Ultraconjugated Electron–Proton Transfer Mechanism in the Product Selectivity-Controllable Electrocatalytic Oxidation of Binary Primary Alcohols

Controllable conversion of reactants to desired products in electrocatalytic reactions is of inherent significance but faces fundamental challenges, such as the oxidation upgrading of polyhydric alcohols. To date, the reaction mechanism, especially the selectivity-determining step (SDS), is still unclear in electrocatalytic alcohol oxidation. Herein, a unique ultraconjugated electron–proton transfer mechanism has been proposed to elucidate the oxidation behavior of the far-end hydroxyl groups from the catalyst surface in the electrocatalytic oxidation of binary primary alcohols (BPAs) as a paradigm. It has been revealed that the desorption/oxidation of hydroxy acids is the SDS in the electrocatalytic oxidation of ultraconjugated structure-containing BPAs according to the proposed mechanism. Accordingly, the selectivity to target products can be effectively and elaborately regulated by, for example, altering the electrochemical reaction parameters such as potentials.

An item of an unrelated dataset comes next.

First-principles data

Task: estimate the B3LYP-D4/C-PCM with 12 explicit outer waters result for aqueous [As(H3SiO4)(OH)2] (trigonal pyramidal, singlet, ligand bound by 1 O, protonated at O ×3; ligand, in any protonation state: silicate).
Answer: average As–O(ligand) bond length 1.805 Å, As–O(H) bond length (avg.) 1.809 Å, number of hydrogen bonds accepted from the solute by outer-shell water molecules 5 and count of accepted hydrogen bonds from outer-sphere water 4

This study clarifies the critical role of the inherent molecular structure of reactants in determining the final product distribution, therefore not only helping to gain useful knowledge for the controlled electrocatalytic conversions of polyhydric alcohols but also providing new insights into product distribution regulations in the electrocatalytic conversions of a broad spectrum of complex organic molecules containing conjugated structures.